PROMPT
Nothing is to be output except the lines from the one containing "As 6.286 8.589 14.154" through the end of the material, each reproduced exactly.
___ SOURCE DATA ___
Relaxed structures: ZrSnTeS3

In a sheet of ZrSnTeS3, one S atom in 18 (site 1 of 3) was replaced by P or Bi. All runs used one cell of 36 atoms, in which the atoms and the in-plane lattice relaxed.

A sheet of ZrSnTeS3, relaxed in r2SCAN:
36
Lattice="11.0394 6.7016 0 -11.0394 6.7016 0 0 0 16.2818" pbc="T T F"
Te -3.68 2.329 6.334
Te 0 2.329 6.334
Te 3.68 2.329 6.334
Te -3.68 9.031 6.334
Te 0 9.031 6.334
Te 3.68 9.031 6.334
S -5.52 5.397 6.774
S -1.84 5.397 6.774
S 1.84 5.397 6.774
S 5.52 5.397 6.774
S -1.84 12.099 6.774
S 1.84 12.099 6.774
Sn 0 0.009 8.012
Sn -7.36 6.71 8.012
Sn -3.68 6.71 8.012
Sn 0 6.71 8.012
Sn 3.68 6.71 8.012
Sn 7.36 6.71 8.012
Zr -5.52 3.416 8.478
Zr -1.84 3.416 8.478
Zr 1.84 3.416 8.478
Zr 5.52 3.416 8.478
Zr -1.84 10.118 8.478
Zr 1.84 10.118 8.478
S -9.2 7.789 9.516
S -5.52 7.789 9.516
S -1.84 7.789 9.516
S 1.84 7.789 9.516
S 5.52 7.789 9.516
S 9.2 7.789 9.516
S -7.36 4.515 9.733
S -3.68 4.515 9.733
S 0 4.515 9.733
S 3.68 4.515 9.733
S 7.36 4.515 9.733
S 0 11.217 9.733

A sheet of ZrSnTeS3, relaxed in PBEsol:
36
Lattice="10.8517 6.6574 0 -10.8517 6.6574 0 0 0 16.2818" pbc="T T F"
Te -3.617 2.361 6.347
Te 0 2.361 6.347
Te 3.617 2.361 6.347
Te -3.617 9.018 6.347
Te 0 9.018 6.347
Te 3.617 9.018 6.347
S -5.426 5.281 6.751
S -1.809 5.281 6.751
S 1.809 5.281 6.751
S 5.426 5.281 6.751
S -1.809 11.939 6.751
S 1.809 11.939 6.751
Sn 0 0 7.968
Sn -7.234 6.658 7.968
Sn -3.617 6.658 7.968
Sn 0 6.658 7.968
Sn 3.617 6.658 7.968
Sn 7.234 6.658 7.968
Zr -5.426 3.401 8.525
Zr -1.809 3.401 8.525
Zr 1.809 3.401 8.525
Zr 5.426 3.401 8.525
Zr -1.809 10.059 8.525
Zr 1.809 10.059 8.525
S -9.043 7.738 9.493
S -5.426 7.738 9.493
S -1.809 7.738 9.493
S 1.809 7.738 9.493
S 5.426 7.738 9.493
S 9.043 7.738 9.493
S -7.234 4.52 9.762
S -3.617 4.52 9.762
S 0 4.52 9.762
S 3.617 4.52 9.762
S 7.234 4.52 9.762
S 0 11.177 9.762

P substituting for S (site 1 of 3) in a sheet of ZrSnTeS3, 1 in 18, relaxed in r2SCAN:
36
Lattice="11.012 6.6843 0 -11.012 6.6843 0 0 0 16.2818" pbc="T T F"
Te -3.811 2.316 6.276
Te 0 2.347 6.261
Te 3.811 2.316 6.276
Te -3.462 9.005 6.325
Te 3.462 9.005 6.325
Te 0 8.9 6.42
S -1.865 5.423 6.723
S 1.865 5.423 6.723
S -5.516 5.402 6.75
S 5.516 5.402 6.75
S -1.806 12.051 6.811
S 1.806 12.051 6.811
Sn 0 0.09 7.957
Sn -7.344 6.722 7.967
Sn -3.659 6.688 8.018
Sn 3.659 6.688 8.018
Sn 7.344 6.722 7.967
Sn 0 6.502 8.201
Zr -5.501 3.418 8.448
Zr -1.816 3.434 8.396
Zr 1.816 3.434 8.396
Zr 5.501 3.418 8.448
Zr -1.828 10.111 8.593
Zr 1.828 10.111 8.593
S -9.167 7.772 9.473
S -5.504 7.764 9.488
S 5.504 7.764 9.488
S 9.167 7.772 9.473
S -1.885 7.766 9.572
S 1.885 7.766 9.572
S -3.696 4.505 9.703
S 3.696 4.505 9.703
S -7.321 4.519 9.755
P 0 4.45 9.798
S 7.321 4.519 9.755
S 0 11.185 9.836

P substituting for S (site 1 of 3) in a sheet of ZrSnTeS3, 1 in 18, relaxed in PBEsol:
36
Lattice="10.8613 6.6093 0 -10.8613 6.6093 0 0 0 16.2818" pbc="T T F"
Te -3.692 2.333 6.306
Te 3.692 2.333 6.306
Te 0 2.352 6.267
Te -3.561 8.971 6.354
Te 3.561 8.971 6.354
Te 0 8.836 6.451
S -5.436 5.26 6.743
S -1.849 5.298 6.68
S 1.849 5.298 6.68
S 5.436 5.26 6.743
S -1.789 11.836 6.764
S 1.789 11.836 6.764
Sn 0 0.05 7.927
Sn -7.249 6.617 7.946
Sn 7.249 6.617 7.946
Sn -3.618 6.616 7.973
Sn 3.618 6.616 7.973
Sn 0 6.43 8.132
Zr -1.797 3.416 8.438
Zr 1.797 3.416 8.438
Zr -5.422 3.378 8.524
Zr 5.422 3.378 8.524
Zr -1.808 9.989 8.59
Zr 1.808 9.989 8.59
S -9.049 7.687 9.452
S -5.446 7.664 9.492
S -1.871 7.68 9.545
S 1.871 7.68 9.545
S 5.446 7.664 9.492
S 9.049 7.687 9.452
S -3.621 4.5 9.74
S 3.621 4.5 9.74
P 0 4.448 9.83
S -7.223 4.5 9.781
S 7.223 4.5 9.781
S 0 11.108 9.81

Relaxed surfaces of Pt2GeP2S (Pc)

Miller indices refer to the conventional cell with roughly a = 5.8 Å, b = 5.8 Å, c = 5.8 Å, beta = 91.2°. A slab's termination, or an adsorbate's site, needn't be the most stable one. Unless it was free, the lattice is the bulk crystal's, which may come from another functional.

A (010) slab (4 Ge, 8 P, 8 Pt and 4 S atoms), relaxed in r2SCAN:
24
Lattice="5.8036 0 0 -0.1346 5.8097 0 0 0 24.26" pbc="T T F"
S 5.084 2.177 7.032
P 3.474 5.053 7.238
Pt 2.886 2.853 7.834
Pt 5.748 0.038 7.91
P 2.265 0.596 8.345
Ge 0.573 3.549 8.34
Ge 3.494 3.639 10.013
P 5.151 0.656 10.054
Pt 5.735 2.924 10.648
Pt 2.87 0.033 10.675
S 2.167 2.277 11.301
P 0.494 5.187 11.285
S 5.069 2.277 12.959
P 3.396 5.187 12.976
Pt 5.772 0.033 13.585
Pt 2.833 2.924 13.612
P 2.249 0.656 14.206
Ge 0.592 3.639 14.247
P 5.167 0.596 15.915
Ge 3.475 3.549 15.92
Pt 2.846 0.038 16.35
Pt -0.016 2.853 16.426
P 0.572 5.053 17.022
S 2.182 2.177 17.228

A (100) slab (4 Ge, 8 P, 8 Pt and 4 S atoms), relaxed in r2SCAN with the first 12 atoms held:
24
Lattice="5.8036 0 0 0 5.8164 0 0 0 24.2193" pbc="T T F"
P 0.509 0.822 10.034
P 3.41 4.995 10.034
Pt 2.769 1.445 10.675
Pt 5.67 4.372 10.675
P 5.023 2.103 11.3
P 2.121 3.714 11.3
S 2.051 0.796 12.92
S 4.952 5.02 12.92
Pt 5.596 1.453 13.574
Pt 2.694 4.364 13.574
Ge 3.352 2.124 14.255
Ge 0.45 3.692 14.255
S 2.178 0.81 7.015
S 5.079 5.006 7.015
Pt 0.004 1.372 7.874
Pt 2.906 4.444 7.874
Ge 3.511 2.092 8.391
Ge 0.609 3.725 8.391
P 0.144 0.823 15.92
P 3.046 4.993 15.92
Pt 2.383 1.454 16.367
Pt 5.285 4.363 16.367
P 4.541 2.167 16.975
P 1.639 3.649 16.975

A (001) slab (4 Ge, 8 P, 8 Pt and 4 S atoms), relaxed in r2SCAN with the first 12 atoms held:
24
Lattice="5.8112 0 0 0 5.8164 0 0 0 24.2551" pbc="T T F"
P 0.433 2.103 10.044
S 2.055 5.02 10.011
Pt 2.694 1.453 10.669
Pt 5.605 4.372 10.677
P 4.949 0.822 11.304
Ge 3.36 3.692 11.343
S 1.987 0.796 12.912
P 0.366 3.714 12.945
Pt 5.538 1.445 13.578
Pt 2.627 4.364 13.57
Ge 3.292 2.124 14.244
P 4.882 4.995 14.205
S 2.181 0.723 6.996
P 0.637 3.583 7.297
Pt 2.777 4.355 7.848
Pt 5.805 1.406 7.922
P 5.07 4.949 8.322
Ge 3.442 2.073 8.363
P 0.264 2.006 15.914
S 1.889 4.924 15.982
Pt 5.419 4.304 16.334
Pt 2.535 1.315 16.395
P 4.73 0.621 17.009
Ge 3.321 3.452 17.08

Relaxed structures: SiO2

In SiO2, every Si atom was replaced by Ti or Sn. Each began in the structure of SiO2, and the atoms and the lattice relaxed within its symmetry.

SiO2 (P3221), relaxed in AM05 (Quantum ESPRESSO):
{"group": "P3_221", "cell": {"a": 5.007, "c": 5.493}, "sites": [["O", "6c", 0.1569, 0.7428, 0.5401], ["Si", "3a", 0, 0.4758, "1/3"]]}

TiO2 (P3221), relaxed in PBEsol (VASP):
{"group": "P3_221", "cell": {"a": 5.713, "c": 6.273}, "sites": [["O", "6c", 0.2089, 0.7836, 0.5028], ["Ti", "3a", 0, 0.4979, "1/3"]]}

TiO2 (P3221), relaxed in AM05 (Quantum ESPRESSO):
{"group": "P3_221", "cell": {"a": 5.721, "c": 6.28}, "sites": [["O", "6c", 0.2102, 0.784, 0.5022], ["Ti", "3a", 0, 0.4984, "1/3"]]}

SnO2 (P3221), relaxed in PBEsol (VASP):
{"group": "P3_221", "cell": {"a": 5.228, "c": 6.256}, "sites": [["O", "6c", 0.0428, 0.6667, 0.5892], ["Sn", "3a", 0, 0.4292, "1/3"]]}

SnO2 (P3221), relaxed in AM05 (Quantum ESPRESSO):
{"group": "P3_221", "cell": {"a": 5.4, "c": 6.327}, "sites": [["O", "6c", 0.0685, 0.6798, 0.5849], ["Sn", "3a", 0, 0.441, "1/3"]]}

Relaxed structures: In0.25Ga0.75As0.3125Sb0.6875/In0.5625Al0.4375As0.5Sb0.5 on InAs(001)

Each layer is strained to the substrate's lattice, and an alloy is one quasirandom cell.

A superlattice of the two layers (Al10As18Ga17In21Sb30), relaxed in r2SCAN:
96
Lattice="8.6069 0 0 0 8.6069 0 0 0 36.6837" pbc="T T T"
Ga 0.021 4.266 0.628
Ga 4.308 4.372 0.649
In 8.566 0.028 0.744
Ga 4.339 8.538 0.753
Sb 6.477 4.308 2.129
Sb 2.157 4.274 2.206
As 6.361 8.589 2.154
Sb 2.235 0.012 2.34
In 6.425 2.045 3.758
Ga 2.191 2.176 3.834
Ga 2.143 6.417 3.75
In 6.477 6.551 3.775
Sb 4.194 6.472 5.348
Sb 0.087 2.115 5.403
Sb 0.125 6.483 5.402
Sb 4.23 2.128 5.463
Ga 0.053 4.306 6.879
Ga 4.277 4.352 6.853
Ga 0.171 8.597 6.987
Ga 4.168 8.551 6.964
Sb 6.445 4.401 8.304
Sb 6.461 8.5 8.324
Sb 2.19 4.305 8.43
As 2.183 8.584 8.461
Ga 2.258 2.049 9.841
In 6.346 2.158 9.901
Ga 6.445 6.439 9.948
Ga 2.172 6.535 9.895
As 0.022 6.412 11.228
Sb 0.115 2.211 11.333
As 4.286 6.483 11.277
As 4.182 2.12 11.375
Ga 4.219 4.332 12.611
Ga 0.093 4.443 12.71
Ga 4.31 8.578 12.697
In 8.546 8.49 12.839
Sb 6.427 4.322 14.033
As 6.286 8.589 14.154
Sb 2.194 4.368 14.322
Sb 2.27 8.568 14.36
In 6.387 2.093 15.703
In 6.339 6.512 15.736
Ga 2.204 2.156 15.8
Ga 2.248 6.476 15.92
Sb 0.062 2.114 17.288
Sb 0.034 6.511 17.296
Sb 4.226 2.145 17.471
Sb 4.26 6.476 17.577
In 0.057 4.318 18.956
Al 4.214 4.28 19.022
Al 4.276 0.038 19.095
In 8.605 0.005 19.1
As 2.23 4.315 20.442
As 6.322 0.065 20.515
Sb 6.371 4.233 20.545
As 2.259 8.599 20.498
Al 6.4 2.022 21.993
In 2.201 2.174 21.967
In 2.257 6.434 22.012
In 6.346 6.554 22.116
Sb 8.524 2.102 23.535
Sb 4.388 2.216 23.668
As 4.266 6.404 23.711
Sb 0.033 6.504 23.671
Al 4.326 4.421 25.141
In 4.243 8.528 25.247
In 8.542 4.258 25.273
In 0.082 0.056 25.404
Sb 2.271 4.227 26.779
As 2.223 0.072 26.896
Sb 6.295 4.353 26.907
Sb 6.406 8.576 26.988
Al 2.323 2.056 28.309
Al 6.268 2.174 28.414
In 2.192 6.522 28.394
Al 6.406 6.446 28.538
Sb 0.024 2.159 29.657
As 8.532 6.474 29.782
As 4.259 2.117 29.868
As 4.368 6.485 29.951
Al 4.223 4.291 31.157
Al 4.319 0.011 31.284
In 0.09 4.378 31.321
In 8.561 8.563 31.357
As 2.324 4.344 32.687
As 2.275 8.569 32.655
As 6.307 0.052 32.785
Sb 6.311 4.226 32.756
In 2.239 2.137 34.131
Al 6.382 2.042 34.226
In 2.341 6.474 34.255
In 6.298 6.517 34.346
Sb 8.554 2.196 35.701
Sb 0.041 6.399 35.813
Sb 4.368 2.114 35.917
As 4.289 6.489 36.03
___
WRITTEN RESPONSE
As 6.286 8.589 14.154
Sb 2.194 4.368 14.322
Sb 2.27 8.568 14.36
In 6.387 2.093 15.703
In 6.339 6.512 15.736
Ga 2.204 2.156 15.8
Ga 2.248 6.476 15.92
Sb 0.062 2.114 17.288
Sb 0.034 6.511 17.296
Sb 4.226 2.145 17.471
Sb 4.26 6.476 17.577
In 0.057 4.318 18.956
Al 4.214 4.28 19.022
Al 4.276 0.038 19.095
In 8.605 0.005 19.1
As 2.23 4.315 20.442
As 6.322 0.065 20.515
Sb 6.371 4.233 20.545
As 2.259 8.599 20.498
Al 6.4 2.022 21.993
In 2.201 2.174 21.967
In 2.257 6.434 22.012
In 6.346 6.554 22.116
Sb 8.524 2.102 23.535
Sb 4.388 2.216 23.668
As 4.266 6.404 23.711
Sb 0.033 6.504 23.671
Al 4.326 4.421 25.141
In 4.243 8.528 25.247
In 8.542 4.258 25.273
In 0.082 0.056 25.404
Sb 2.271 4.227 26.779
As 2.223 0.072 26.896
Sb 6.295 4.353 26.907
Sb 6.406 8.576 26.988
Al 2.323 2.056 28.309
Al 6.268 2.174 28.414
In 2.192 6.522 28.394
Al 6.406 6.446 28.538
Sb 0.024 2.159 29.657
As 8.532 6.474 29.782
As 4.259 2.117 29.868
As 4.368 6.485 29.951
Al 4.223 4.291 31.157
Al 4.319 0.011 31.284
In 0.09 4.378 31.321
In 8.561 8.563 31.357
As 2.324 4.344 32.687
As 2.275 8.569 32.655
As 6.307 0.052 32.785
Sb 6.311 4.226 32.756
In 2.239 2.137 34.131
Al 6.382 2.042 34.226
In 2.341 6.474 34.255
In 6.298 6.517 34.346
Sb 8.554 2.196 35.701
Sb 0.041 6.399 35.813
Sb 4.368 2.114 35.917
As 4.289 6.489 36.03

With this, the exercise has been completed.